What does a job title mean to you? Does it match your salary expectations and actual day-to-day activities? What is the difference between being an associate, specialist, junior, apprentice, engineer, assistant, technician, executive, and representative? Honestly, what you’ve accomplished during your tenure matters more.
Last year, I announced moving on to a Cybersecurity Management role. From an interview perspective, I was sold as soon as I heard I’m going to create a penetration testing program and lead it. In reality, I was just the cybersecurity SME of the department, led some projects, and did everything else but hack the planet.
I accepted an internal transfer opportunity last month. I’m now part of the Application Security team as a Senior Engineer. The irony is that I went from being a Cybersecurity Senior Specialist to a Cybersecurity Manager II, back to an Application Security Senior Engineer. At the end of the day, money talks… And your mental health matters.
job titles are different in every company
Some companies will classify a senior level at 3 years of professional experience, while others at 10 years. Companies can deploy a 5-step ladder as an individual contributor or more/less. Meanwhile, a supervisor or manager could actually mean they’re a liaison for a higher level of command in leadership. This can also translate differently in pay grade, where one company would pay 90k for a role, but another would pay 130k for the same role. There are a lot of factors to consider.
climbing up the ladder or stay
& it’s okay to stay
For young adults, it’s natural to want to climb up the corporate ladder as fast as you can. The consulting culture really impacted my perspective because everyone was expected to become a manager by year 5. The ability to become a manager was really the scale of measuring success.
Wrong.
It’s okay to settle and SLAY as an individual contributor. You can also be a leader as an individual contributor, where you can inspire others without having to figure out an organizational strategy or actually deal with direct reports’ performances. I feel like my flavor is more of being an individual contributor who leads.

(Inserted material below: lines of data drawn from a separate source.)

Calculations on the (311) surface of W in Pm-3n (3.6 Å film) with hybrid DFT (HSE06) yield a density of states within about 0.2 eV of the Fermi energy of 0.776 states/eV per atom.

With PET-OMat-S+D3(BJ) (machine-learned potential), we obtain for MgAl2Se2Te2 in C2 an average volume per atom of 28.1 Å^3/atom.

With DFT (r2SCAN), we obtain for BaSrPd2Pb6 in Amm2 a ρ of 9.408 g/cm³, a mean nearest-neighbor separation of 2.925 angstrom, an a-axis lattice constant of 7.172 angstrom, a b of 7.185 angstrom, a lattice constant c of 11.52 angstrom and a mean nearest-neighbour (NN) distance of strontium for a coordination number of 17 of 3.851 angstrom.

Calculations on rhenium at the cobalt position (Re_Co) in TaCo2 in Fd-3m (1 in 16) with SevenNet-l3i5 (machine-learned potential) yield a substitution energy of -0.07 eV.

With DFT (PBEsol), we obtain for a neutral Al-on-Si antisite in ScAl2Si in I-4m2 (36-atom cell) a density of states within about 0.4 eV of the Fermi energy of 0.377 states/eV per atom.

Calculations on SrYLuF8 in C2 with hybrid DFT (HSE06) yield a median photon energy of the optical transitions of 15.24 eV and an E_mix (ref. SrY2F8 and SrLu2F8, both C2/m) of 0.228 meV per atom.

With MS-B86bl, we obtain for a (100) surface slab of Y2Ge3N4O3 (about 8 Å thick (on the ordered crystal's own axes), with P for the outermost N) an EA of 5.02 eV.

Calculations on a neutral indium vacancy (V_In) in Rh2PtIn in I4/mmm (32-atom cell, from the pure elements) with r2SCAN+SOC yield an E_f of 2.86 eV.

Calculations on a neutral Si interstitial in Sr3Pd3Si in P-1 (28-atom cell) with r2SCAN+D3(BJ)-ATM yield a density of states within about 0.4 eV of the Fermi energy of 0.458 states/eV per atom.

With hybrid DFT (HSE06), we obtain for Ta3W(0001) in R-3m (5.6 Å film) a density of states within about 0.2 eV of the Fermi energy of 0.774 states/eV per atom.

With DFT (PBEsol), we obtain for SrMg3ZnO5 in Cm an electron effective mass of 0.33 m_e.

With AM05, we obtain for MnNiF6 in R-3 a max. atomic spin moment ms of 2.435 μB.

With DFT (LDA), we obtain for neutral antisite gallium on the phosphorus sublattice (Ga_P) (next to 4 Ga) in InGa2Al3P6 in P3m1 (48-atom cell, from the pure elements) (remark: doubtful: it includes the strain energy of another functional's geometry) an E_f of 2.03 eV.

With r2SCAN+D3(BJ), we obtain for a neutral tellurium vacancy (V_Te) in TiTe in P4/nmm (32-atom cell) an average outward displacement of the defect's nearest neighbors of -0.029 angstrom and a maximum host-atom displacement of 0.110 angstrom.

Calculations on MnAuO3(100) in P2_1/m (13.3 Å film) with DFT (r2SCAN) (remark: not the ground state) yield a workfunction of 5.60 eV.

With DFT (PBEsol), we obtain for Ta2AuAl(110) in P4mm (6.0 Å film) (remark: doubtful) a density of states within about 0.2 eV of the Fermi energy of 0.697 states/eV per atom.

Calculations on copper at the silver position (Cu_Ag) (site 2 of 2) in BaAg2SnS3Se in P1 (1 in 8) with r2SCAN+rVV10 yield a computed largest gap near EF of 0.762 eV and a computed gap between the highest occupied and lowest unoccupied levels of 0.762 eV.

Calculations on Ti2CF2 in P-3m1 with rev-vdW-DF2 yield a density of states within about 0.4 eV of the Fermi energy of 0.353 states/eV per atom.

With hybrid DFT (HSE06), we obtain for KCdBiCl6 in P312 a computed largest gap near EF of 4.956 eV and a computed gap between the highest occupied and lowest unoccupied levels of 4.956 eV.

Calculations on β-MoGe2 in I4/mmm with mBEEF yield a density of states within about 0.4 eV of the Fermi energy of 0.198 states/eV per atom.

Calculations on Au in R-3m with DFT (r2SCAN) yield a density of states within about 0.4 eV of the Fermi energy of 0.260 states/eV per atom.

Calculations on the (111) surface of Sc6In2N in Fm-3m (15.4 Å film) with DFT (LDA) (remark: doubtful: it includes the strain energy of another functional's geometry) yield a surface energy of 1.45 J/m^2.

Calculations on CaPdAlSi2 in I-4m2 with hybrid DFT (HSE06) (remark: doubtful: it includes the strain energy of another functional's geometry) yield an E_form of -0.68 eV per atom.

With hybrid DFT (HSE06), we obtain for a sheet of SrPb2O2Cl2 in C2/m (1 layer) (remark: doubtful) a harmonic mean of the directional hole effective masses of 6.739 m_e.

promotion withholding vs. appropriate compensation
While it’s okay to settle, know the difference between knowing you’re appropriately compensated versus management purposely withholding your promotion. If they know you’re pursuing an elevated job title, don’t let them dangle that opportunity like a fishing rod. We respect management who is straightforward with letting someone know upfront that a promotion opportunity isn’t coming soon. This is a bit tricky; you’ll have to potentially deal with an employee who gave up or an employee who ends up being bitter.
holding weight vs. superficial
Job titles do hold weight if you’re trying to climb up the corporate ladder. If you’re trying to land a C-level position, you’ll need to work your way and secure those opportunities to show you can run a show, but bigger each time. It can be superficial at the same time where you’re performing activities that don’t exactly equate to what you’re paid for. If you’re a manager and your director has you ghostwriting emails or threatens you with a performance review for not providing chauffeur services, run.
be a boss, under your own terms
You can be a boss without being an actual boss. Define what bossing means to you. Own it. Job titles can mean many things. Make it work for you.
how to start a career in cybersecurity
- Understand the different domains in cybersecurity and learn how they function.
- Play cybersecurity capture-the-flag (CTF) competitions. If you don’t know how to capture a flag, it’s time to learn.
- Bootcamps and studying are great, but how will you apply those in real-life situations?
- Connect with cybersecurity professionals.
The Comments
Sophie Harriet
I like how you’ve emphasised that it’s okay to stay and settle in your current job role. It’s not compulsory to try to climb the ladder if you are happy where you are, and it could only cause unnecessary stress! I agree with you that it’s important to make sure you are appropriately compensated for your work, whatever role you are in.